Look through the records and copy each line with the string "QTAIM" in it.

==*==

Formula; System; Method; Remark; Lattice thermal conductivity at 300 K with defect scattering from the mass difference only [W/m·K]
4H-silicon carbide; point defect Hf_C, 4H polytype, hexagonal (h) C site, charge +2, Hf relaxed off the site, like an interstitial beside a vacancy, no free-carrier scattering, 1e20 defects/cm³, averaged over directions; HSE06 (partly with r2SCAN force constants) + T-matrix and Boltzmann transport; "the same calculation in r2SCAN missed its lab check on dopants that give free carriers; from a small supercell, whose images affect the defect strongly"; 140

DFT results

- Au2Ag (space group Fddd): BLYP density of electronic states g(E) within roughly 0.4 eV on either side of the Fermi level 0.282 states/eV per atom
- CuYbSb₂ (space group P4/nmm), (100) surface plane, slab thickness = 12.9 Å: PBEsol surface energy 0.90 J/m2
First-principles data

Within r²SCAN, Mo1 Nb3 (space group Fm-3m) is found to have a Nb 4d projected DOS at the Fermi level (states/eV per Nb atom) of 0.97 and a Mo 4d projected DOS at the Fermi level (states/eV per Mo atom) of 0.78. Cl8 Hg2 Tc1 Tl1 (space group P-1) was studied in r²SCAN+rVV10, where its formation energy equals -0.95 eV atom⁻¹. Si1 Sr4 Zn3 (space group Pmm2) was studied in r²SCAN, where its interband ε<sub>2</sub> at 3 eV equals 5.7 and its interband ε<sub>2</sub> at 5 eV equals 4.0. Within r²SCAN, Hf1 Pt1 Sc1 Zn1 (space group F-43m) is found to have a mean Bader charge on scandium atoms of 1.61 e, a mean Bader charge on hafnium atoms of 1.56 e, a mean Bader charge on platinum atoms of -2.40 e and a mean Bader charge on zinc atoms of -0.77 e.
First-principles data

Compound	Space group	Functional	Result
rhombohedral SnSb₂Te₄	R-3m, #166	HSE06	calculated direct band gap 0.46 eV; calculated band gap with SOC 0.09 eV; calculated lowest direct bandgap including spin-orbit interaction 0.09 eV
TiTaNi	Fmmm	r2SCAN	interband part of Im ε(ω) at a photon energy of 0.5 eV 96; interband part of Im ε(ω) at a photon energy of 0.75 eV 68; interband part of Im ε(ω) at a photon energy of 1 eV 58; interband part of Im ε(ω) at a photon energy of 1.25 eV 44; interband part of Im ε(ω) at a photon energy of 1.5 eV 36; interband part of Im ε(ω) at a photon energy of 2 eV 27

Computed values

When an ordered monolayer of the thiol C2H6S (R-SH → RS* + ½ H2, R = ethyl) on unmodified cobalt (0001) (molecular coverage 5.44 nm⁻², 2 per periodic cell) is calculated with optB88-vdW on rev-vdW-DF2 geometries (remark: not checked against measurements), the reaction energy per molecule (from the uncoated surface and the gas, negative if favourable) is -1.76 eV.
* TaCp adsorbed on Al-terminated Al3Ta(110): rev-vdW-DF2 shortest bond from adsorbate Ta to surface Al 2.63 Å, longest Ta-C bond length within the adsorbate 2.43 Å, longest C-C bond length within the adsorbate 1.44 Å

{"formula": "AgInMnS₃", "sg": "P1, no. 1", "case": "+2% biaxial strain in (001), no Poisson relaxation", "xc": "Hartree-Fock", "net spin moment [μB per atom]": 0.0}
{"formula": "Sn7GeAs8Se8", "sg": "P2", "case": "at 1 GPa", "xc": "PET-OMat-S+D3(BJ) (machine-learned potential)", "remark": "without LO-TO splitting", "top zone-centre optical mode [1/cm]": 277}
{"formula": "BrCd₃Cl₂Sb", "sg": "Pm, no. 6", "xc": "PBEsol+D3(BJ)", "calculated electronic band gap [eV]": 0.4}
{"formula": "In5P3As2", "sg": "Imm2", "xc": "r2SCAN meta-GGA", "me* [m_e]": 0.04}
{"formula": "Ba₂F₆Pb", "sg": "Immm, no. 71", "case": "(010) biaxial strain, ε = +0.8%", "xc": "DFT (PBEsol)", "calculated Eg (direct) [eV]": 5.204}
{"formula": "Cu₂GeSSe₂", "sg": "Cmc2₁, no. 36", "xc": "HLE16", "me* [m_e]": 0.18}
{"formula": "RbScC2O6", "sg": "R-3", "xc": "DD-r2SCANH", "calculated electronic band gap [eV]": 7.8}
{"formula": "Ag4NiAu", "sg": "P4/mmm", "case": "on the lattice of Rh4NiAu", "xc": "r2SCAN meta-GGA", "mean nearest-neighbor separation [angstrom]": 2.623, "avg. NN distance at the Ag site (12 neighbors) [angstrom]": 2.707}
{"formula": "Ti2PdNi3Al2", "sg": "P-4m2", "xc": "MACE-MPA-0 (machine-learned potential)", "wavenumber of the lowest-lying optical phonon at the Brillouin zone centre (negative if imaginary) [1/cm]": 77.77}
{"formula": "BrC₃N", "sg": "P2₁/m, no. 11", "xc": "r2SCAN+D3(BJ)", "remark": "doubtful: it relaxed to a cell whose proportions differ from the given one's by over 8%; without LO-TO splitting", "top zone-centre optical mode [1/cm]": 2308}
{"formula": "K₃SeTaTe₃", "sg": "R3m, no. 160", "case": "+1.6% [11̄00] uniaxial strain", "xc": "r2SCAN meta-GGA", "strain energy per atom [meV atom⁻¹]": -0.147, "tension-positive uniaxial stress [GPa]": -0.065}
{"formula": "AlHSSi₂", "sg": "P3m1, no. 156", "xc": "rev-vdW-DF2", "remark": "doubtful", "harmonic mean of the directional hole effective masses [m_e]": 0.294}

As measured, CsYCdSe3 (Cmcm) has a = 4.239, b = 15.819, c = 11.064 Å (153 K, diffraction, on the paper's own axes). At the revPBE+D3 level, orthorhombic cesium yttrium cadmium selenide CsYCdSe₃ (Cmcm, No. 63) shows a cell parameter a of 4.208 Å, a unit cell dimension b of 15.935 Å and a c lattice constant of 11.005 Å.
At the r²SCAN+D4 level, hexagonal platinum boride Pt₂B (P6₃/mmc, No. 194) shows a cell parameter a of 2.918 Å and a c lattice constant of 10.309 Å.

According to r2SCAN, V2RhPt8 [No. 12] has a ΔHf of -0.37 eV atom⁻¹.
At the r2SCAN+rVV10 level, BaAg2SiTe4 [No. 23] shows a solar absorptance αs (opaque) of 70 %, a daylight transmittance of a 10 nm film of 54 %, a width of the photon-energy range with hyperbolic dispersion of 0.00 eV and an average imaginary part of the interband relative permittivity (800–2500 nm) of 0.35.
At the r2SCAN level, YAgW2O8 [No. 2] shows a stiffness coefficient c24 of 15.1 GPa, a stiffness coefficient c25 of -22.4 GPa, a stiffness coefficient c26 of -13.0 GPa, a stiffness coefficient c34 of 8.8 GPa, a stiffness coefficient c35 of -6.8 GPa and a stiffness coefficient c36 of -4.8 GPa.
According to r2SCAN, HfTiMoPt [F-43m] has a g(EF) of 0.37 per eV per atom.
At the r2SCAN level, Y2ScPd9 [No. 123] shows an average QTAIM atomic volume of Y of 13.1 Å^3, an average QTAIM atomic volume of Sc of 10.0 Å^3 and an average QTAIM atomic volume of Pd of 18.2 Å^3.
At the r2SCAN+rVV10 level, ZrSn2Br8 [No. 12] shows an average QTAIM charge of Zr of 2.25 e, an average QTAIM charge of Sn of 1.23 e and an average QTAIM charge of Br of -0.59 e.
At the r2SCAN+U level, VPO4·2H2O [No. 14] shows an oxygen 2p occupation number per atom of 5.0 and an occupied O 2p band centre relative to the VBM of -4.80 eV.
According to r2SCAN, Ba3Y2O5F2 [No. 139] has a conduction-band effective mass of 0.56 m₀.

==*==

*TASK RESPONSE*.
At the r2SCAN level, Y2ScPd9 [No. 123] shows an average QTAIM atomic volume of Y of 13.1 Å^3, an average QTAIM atomic volume of Sc of 10.0 Å^3 and an average QTAIM atomic volume of Pd of 18.2 Å^3.
At the r2SCAN+rVV10 level, ZrSn2Br8 [No. 12] shows an average QTAIM charge of Zr of 2.25 e, an average QTAIM charge of Sn of 1.23 e and an average QTAIM charge of Br of -0.59 e.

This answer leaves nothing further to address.